Free Printable Math Worksheet - Sum of the Angles of a Triangle

Christmas Tree Angles

A Geometry Measurement Lesson Plan for Grades 4, 5, 6 or 7

Skills:

Materials required:

paper, pencil, graph paper, green construction paper, scissors, protractor

Compose and scale a tree of triangles:

  1. Sketch some Christmas trees using ONLY TRIANGLES. Try different shapes and sizes of triangles to make a tree shape.
  2. Pick a sketch with different sizes and shapes of triangles. Avoid designs with many small triangles to make it easier to measure later.
  3. Cut small rectangles that measure 8 squares x 11 squares from the graph paper, one for each triangle in your design.
  4. Beginning with the largest triangle from your design, draw each triangle on a small graph paper rectangle and arrange them to form your tree. You can adjust your design to fit the 8 x 11 rectangles better or make a better tree.
  5. To scale your design: for EACH triangle, on a sheet of green construction paper draw an 8 x 11 grid of 1" squares.
  6. To create a larger scale version of your tree: using the gridlines as guides, draw each small graph paper triangle on a sheet of full-size green paper.
  7. Cut out the green triangles and arrange them to form your tree.

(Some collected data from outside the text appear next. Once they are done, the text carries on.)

Calculated properties

| Crystal | Space group | Functional | ΔEf [eV per atom] | experiment |
|---|---|---|---|---|
| orthorhombic Ir2PrSi2 | Pnma | r²SCAN | -1.0 | - |
| Ti2ZnAl3 | Cmmm | r²SCAN | -0.4 | - |
| monoclinic Al7Ga3Se15 | Cm | r²SCAN | -0.9 | - |
| cubic H3LiPd | Pm-3m | r²SCAN | -0.3 | - |
| rhombohedral Co7Hf5MgNbSb8Ti | R3m | r²SCAN | -0.6 | - |
| monoclinic GePbSnTe3 | Cm | r²SCAN | -0.2 | - |
| tetragonal Cu2O4Zn | I4_1/amd | r2SCAN+U | -0.9 | - |
| trigonal Ga6Mo3S17Se6Te5W8 | P3 | r2SCAN+rVV10 | -0.7 | - |
| trigonal Mo2S4Se2W | P3m1 | HSE06+D3 | -0.9 | - |
| monoclinic O5P2 | C2/c | PBE0 | -2.0 | P4O10 (phase not stated): formation enthalpy = -2984 kJ/mol (298 K, relative to white P) |
| ScBe2C2 | P-3m1 | r²SCAN | -0.3 | - |
| half-Heusler LuPtSb | F-43m | r2SCAN+rVV10 | -0.7 | - |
Computed values

## Hf3Mo3CN5 (No. 156)
GGA-PBE results
DOS near E_F (about ±0.4 eV): 0.498 states/eV per atom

Measure and analyze the angles:

  1. For each triangle, use a protractor to measure each corner angle. Write the number of degrees in each vertex.
  2. Add all three angles and write the total in the center of the triangle.
  3. What can you say about the total number of degrees in each triangle? Is there a difference? If so, compare the differences to the degrees that are marked on the protractor.
  4. Display your tree and compare your angle results with what others found.
  5. Later, after you take down the tree display, take a triangle and tear off each of the three vertices with its written angle measurement. Fit the three torn pieces together so that the vertices meet. How does this show what you discovered about the angles of a triangle?